Hamlet and Laertes select their swords. The king announces that if Hamlet wins the first or second hit, he will drink to Hamlet’s health, then put a pearl in the cup and give it to Hamlet. In fact, the pearl in question is coated with poison.

The duel begins, and Hamlet scores the first hit. When offered the poisoned cup, however, he waves it away, saying he will play another round first. Hamlet wins the second hit as well, and Gertrude takes the cup and drinks from it, even though the king tells her not to do so.

Meanwhile, Laertes notes that to strike Hamlet with a poisoned sword is against his conscience, but he enters the duel again. This time, Laertes wins the hit, striking Hamlet with his sword and drawing blood. During the next round, Hamlet loses his sword but manages to grab Laertes’ poisoned sword instead and wounds Laertes with it.

The queen collapses, cries out that the cup was poisoned, and dies. Laertes falls, cursing himself for having been poisoned with his own sword: “I am justly kill’d with my own treachery.” He explains to Hamlet that Hamlet has also been poisoned, by the same sword, and that both the poisoned sword and the poisoned cup were the king’s idea. Hamlet, enraged, stabs Claudius with the poisoned sword and forces him to drink the rest of the poisoned wine. Claudius dies. After giving Hamlet his forgiveness, Laertes also dies.
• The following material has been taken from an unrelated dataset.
PET-OMat-S (machine-learned potential) predicts that ordered InAs0.25P0.75 in P-43m, cubic has a Vickers hardness (empirical estimate) of 4.507 GPa, a longitudinal speed of sound in a polycrystal of 4.454 km/s, a transverse speed of sound in a polycrystal of 2.498 km/s and an elastic Debye temperature of 275.2 K. DFT-PBE predicts that Al2In2P2AsSb in Pmm2, orthorhombic has a Vickers hardness (empirical estimate) of 4.808 GPa, a longitudinal speed of sound in a polycrystal of 4.863 km/s, a transverse speed of sound in a polycrystal of 2.730 km/s and an elastic Debye temperature of 304.0 K. DFT-PBE gives Al3GaPAs2Sb in Cm, monoclinic a Vickers hardness (empirical estimate) of 5.736 GPa, a longitudinal speed of sound in a polycrystal of 5.438 km/s, a transverse speed of sound in a polycrystal of 3.139 km/s and an elastic Debye temperature of 357.7 K. GFN1-xTB (tight binding) gives Ge7C in P-43m, cubic a Vickers hardness (empirical estimate) of 5.513 GPa, a longitudinal speed of sound in a polycrystal of 5.107 km/s, a transverse speed of sound in a polycrystal of 2.681 km/s and an elastic Debye temperature of 322.2 K. GFN1-xTB (tight binding) predicts that SiGe5C6 in P31m, trigonal has a Vickers hardness (empirical estimate) of 17.15 GPa, a longitudinal speed of sound in a polycrystal of 7.799 km/s, a transverse speed of sound in a polycrystal of 4.650 km/s and an elastic Debye temperature of 665.6 K. DFT-PBEsol gives ordered Si0.5Sn0.375Ge0.125 in P-43m, cubic a Vickers hardness (empirical estimate) of 6.150 GPa, a longitudinal speed of sound in a polycrystal of 5.204 km/s, a transverse speed of sound in a polycrystal of 3.038 km/s and an elastic Debye temperature of 341.0 K. GFN1-xTB (tight binding) gives ordered Si0.625Ge0.375 in P-43m, cubic a Vickers hardness (empirical estimate) of 6.215 GPa, a longitudinal speed of sound in a polycrystal of 6.412 km/s, a transverse speed of sound in a polycrystal of 3.555 km/s and an elastic Debye temperature of 415.6 K. PBE+D3(BJ) gives Ga3Al3AsP2Sb3 in P31m a Vickers hardness (empirical estimate) of 5.555 GPa, a longitudinal speed of sound in a polycrystal of 5.063 km/s, a transverse speed of sound in a polycrystal of 2.889 km/s and an elastic Debye temperature of 327.5 K. PET-OMat-S (machine-learned potential) gives ordered Si0.375Ge0.625 in P-43m, cubic a Vickers hardness (empirical estimate) of 7.647 GPa, a longitudinal speed of sound in a polycrystal of 5.732 km/s, a transverse speed of sound in a polycrystal of 3.494 km/s and an elastic Debye temperature of 407.7 K. DFT-PBE gives ordered AlAs0.25P0.75 in P-43m, cubic a Vickers hardness (empirical estimate) of 6.793 GPa, a longitudinal speed of sound in a polycrystal of 7.228 km/s, a transverse speed of sound in a polycrystal of 4.116 km/s and an elastic Debye temperature of 489.4 K. DFT-PBE gives Al4AsPSb2 in Pm, monoclinic a Vickers hardness (empirical estimate) of 5.276 GPa, a longitudinal speed of sound in a polycrystal of 5.386 km/s, a transverse speed of sound in a polycrystal of 3.087 km/s and an elastic Debye temperature of 345.1 K. DFT-PBEsol gives InGa2Al3P6 in P31m, trigonal a Vickers hardness (empirical estimate) of 6.646 GPa, a longitudinal speed of sound in a polycrystal of 6.430 km/s, a transverse speed of sound in a polycrystal of 3.586 km/s and an elastic Debye temperature of 430.4 K. DFT-PBE gives Al2In4As5P in P1 a Vickers hardness (empirical estimate) of 4.637 GPa, a longitudinal speed of sound in a polycrystal of 4.527 km/s, a transverse speed of sound in a polycrystal of 2.544 km/s and an elastic Debye temperature of 281.6 K. GFN1-xTB (tight binding) gives B6N3As2P in P31m a Vickers hardness (empirical estimate) of 21.12 GPa, a longitudinal speed of sound in a polycrystal of 9.826 km/s, a transverse speed of sound in a polycrystal of 5.774 km/s and an elastic Debye temperature of 900.0 K. DFT-PBE predicts that Al4As2PSb in Pm, monoclinic has a Vickers hardness (empirical estimate) of 5.697 GPa, a longitudinal speed of sound in a polycrystal of 5.733 km/s, a transverse speed of sound in a polycrystal of 3.287 km/s and an elastic Debye temperature of 374.8 K. DFT-PBEsol gives In2GaAl3P6 in P31m, trigonal a Vickers hardness (empirical estimate) of 6.105 GPa, a longitudinal speed of sound in a polycrystal of 6.106 km/s, a transverse speed of sound in a polycrystal of 3.362 km/s and an elastic Debye temperature of 398.7 K. DFT-PBEsol predicts that AlInGa4P3As3 in P1, triclinic has a Vickers hardness (empirical estimate) of 6.449 GPa, a longitudinal speed of sound in a polycrystal of 5.334 km/s, a transverse speed of sound in a polycrystal of 3.048 km/s and an elastic Debye temperature of 358.6 K. GFN1-xTB (tight binding) gives B6N3AsP2 in P31m a Vickers hardness (empirical estimate) of 23.75 GPa, a longitudinal speed of sound in a polycrystal of 10.73 km/s, a transverse speed of sound in a polycrystal of 6.560 km/s and an elastic Debye temperature of 1028 K. DFT-r2SCAN predicts that Si6SnGe5 in P31m, trigonal has a Vickers hardness (empirical estimate) of 8.792 GPa, a longitudinal speed of sound in a polycrystal of 6.238 km/s, a transverse speed of sound in a polycrystal of 3.791 km/s and an elastic Debye temperature of 443.6 K. DFT-r2SCAN gives Ga3AlIn2N6 in P31m a Vickers hardness (empirical estimate) of 13.73 GPa, a longitudinal speed of sound in a polycrystal of 6.986 km/s, a transverse speed of sound in a polycrystal of 3.864 km/s and an elastic Debye temperature of 552.3 K.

Offstage, the sound of marching and gunshots are heard. Osric announces that Fortinbras has returned from Poland. Hamlet tells Horatio that he is dying. He warns his friend not to take his own life, but to live and tell Hamlet’s story. He asks that Fortinbras be crowned king of Denmark, then dies.

Fortinbras enters the hall along with the English ambassadors, who report that Rosencrantz and Guildenstern are dead. Horatio promises to tell the story of what happened in the Danish court. Fortinbras orders that Hamlet be given a soldier’s funeral.